■ **Directions**: According to the thread about randomly chosen wiki images, how many times does the hdump process load a page?

Open desb42 opened 4 years ago
Taking this page as an example, the image to the right of Geographie is chosen 'randomly' from a list of 5 (in this case) images. The wikitext is:....
Yeah, I don't think this is resolvable. I don't know of a way to identify all the images in these "revolving" templates. I remember running across this early on in a random enwiki page for India (it switched the image based on the time of day)
The problem is that the hdump process loads a page only once, and if there is a "revolving" image template only 1 of the many images will be downloaded. I could try scanning the raw template text, but that becomes extremely difficult as you could get things like "{{random_template|Views of Geneva.jpg|Hn-caecilien66-web.jpg}}" which would need template parsing.
For now, I'll leave this as a known issue in the backlog. Let me know if any other thoughts. Thanks
I have been doing a bit of digging and think I can explain the issue
Taking as an example en.wikipedia.org/wiki/Portal:Arts
This has many section that involve random selection
It is not the randomness that is the cause (I believe)

■ **Information shown**:
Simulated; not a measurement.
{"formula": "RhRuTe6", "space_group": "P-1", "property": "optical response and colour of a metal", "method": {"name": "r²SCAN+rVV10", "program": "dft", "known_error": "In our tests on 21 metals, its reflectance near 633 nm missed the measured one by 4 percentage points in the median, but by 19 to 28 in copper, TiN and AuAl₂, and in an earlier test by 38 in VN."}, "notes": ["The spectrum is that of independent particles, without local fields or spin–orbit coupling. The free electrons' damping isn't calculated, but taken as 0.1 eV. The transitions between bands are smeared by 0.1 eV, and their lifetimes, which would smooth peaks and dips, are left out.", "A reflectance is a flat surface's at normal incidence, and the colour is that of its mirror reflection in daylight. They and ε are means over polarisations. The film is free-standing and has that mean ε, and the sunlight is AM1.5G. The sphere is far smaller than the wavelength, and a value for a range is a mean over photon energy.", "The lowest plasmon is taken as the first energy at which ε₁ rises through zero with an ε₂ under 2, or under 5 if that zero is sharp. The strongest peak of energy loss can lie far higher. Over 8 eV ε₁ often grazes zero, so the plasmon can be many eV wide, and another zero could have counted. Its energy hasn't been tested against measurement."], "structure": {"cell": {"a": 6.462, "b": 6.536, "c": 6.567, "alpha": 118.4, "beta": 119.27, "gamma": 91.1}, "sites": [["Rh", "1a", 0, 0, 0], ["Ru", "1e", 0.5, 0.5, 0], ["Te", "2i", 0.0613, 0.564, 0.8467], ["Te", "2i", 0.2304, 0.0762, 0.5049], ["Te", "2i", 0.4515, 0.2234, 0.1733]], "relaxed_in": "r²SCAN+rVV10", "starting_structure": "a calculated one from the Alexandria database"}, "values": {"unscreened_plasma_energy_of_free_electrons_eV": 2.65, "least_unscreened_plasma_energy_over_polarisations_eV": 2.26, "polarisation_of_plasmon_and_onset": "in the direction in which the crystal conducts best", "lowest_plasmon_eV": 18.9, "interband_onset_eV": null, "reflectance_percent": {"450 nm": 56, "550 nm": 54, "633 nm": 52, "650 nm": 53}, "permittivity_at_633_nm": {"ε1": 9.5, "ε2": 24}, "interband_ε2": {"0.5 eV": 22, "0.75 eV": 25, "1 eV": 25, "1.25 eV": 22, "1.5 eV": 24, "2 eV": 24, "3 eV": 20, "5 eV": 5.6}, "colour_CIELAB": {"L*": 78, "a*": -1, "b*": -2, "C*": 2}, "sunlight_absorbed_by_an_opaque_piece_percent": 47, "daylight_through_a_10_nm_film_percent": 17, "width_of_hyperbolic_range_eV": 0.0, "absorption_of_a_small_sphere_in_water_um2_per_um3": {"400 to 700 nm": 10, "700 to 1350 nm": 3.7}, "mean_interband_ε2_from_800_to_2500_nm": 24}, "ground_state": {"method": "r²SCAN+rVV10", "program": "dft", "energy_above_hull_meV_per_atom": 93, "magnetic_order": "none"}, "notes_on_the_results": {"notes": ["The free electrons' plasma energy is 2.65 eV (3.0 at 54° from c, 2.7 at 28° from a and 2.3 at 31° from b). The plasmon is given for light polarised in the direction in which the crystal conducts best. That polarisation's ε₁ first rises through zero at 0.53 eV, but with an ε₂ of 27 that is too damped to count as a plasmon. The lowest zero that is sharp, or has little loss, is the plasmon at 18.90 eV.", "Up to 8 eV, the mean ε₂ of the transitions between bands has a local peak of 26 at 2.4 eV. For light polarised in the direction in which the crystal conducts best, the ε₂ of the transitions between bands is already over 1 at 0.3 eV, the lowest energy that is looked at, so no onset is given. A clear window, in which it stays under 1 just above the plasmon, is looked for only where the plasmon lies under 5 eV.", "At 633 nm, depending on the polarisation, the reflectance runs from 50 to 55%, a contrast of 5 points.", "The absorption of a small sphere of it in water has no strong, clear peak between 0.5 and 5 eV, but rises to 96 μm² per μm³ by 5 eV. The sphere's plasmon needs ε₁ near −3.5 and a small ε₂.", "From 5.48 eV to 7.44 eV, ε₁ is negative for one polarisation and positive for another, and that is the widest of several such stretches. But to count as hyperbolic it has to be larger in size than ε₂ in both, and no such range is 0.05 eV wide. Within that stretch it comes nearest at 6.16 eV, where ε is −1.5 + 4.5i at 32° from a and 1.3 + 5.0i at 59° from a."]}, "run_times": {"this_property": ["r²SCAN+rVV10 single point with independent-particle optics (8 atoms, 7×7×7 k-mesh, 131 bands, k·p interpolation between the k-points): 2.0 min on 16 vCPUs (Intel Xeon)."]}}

■ **Result**: Only once.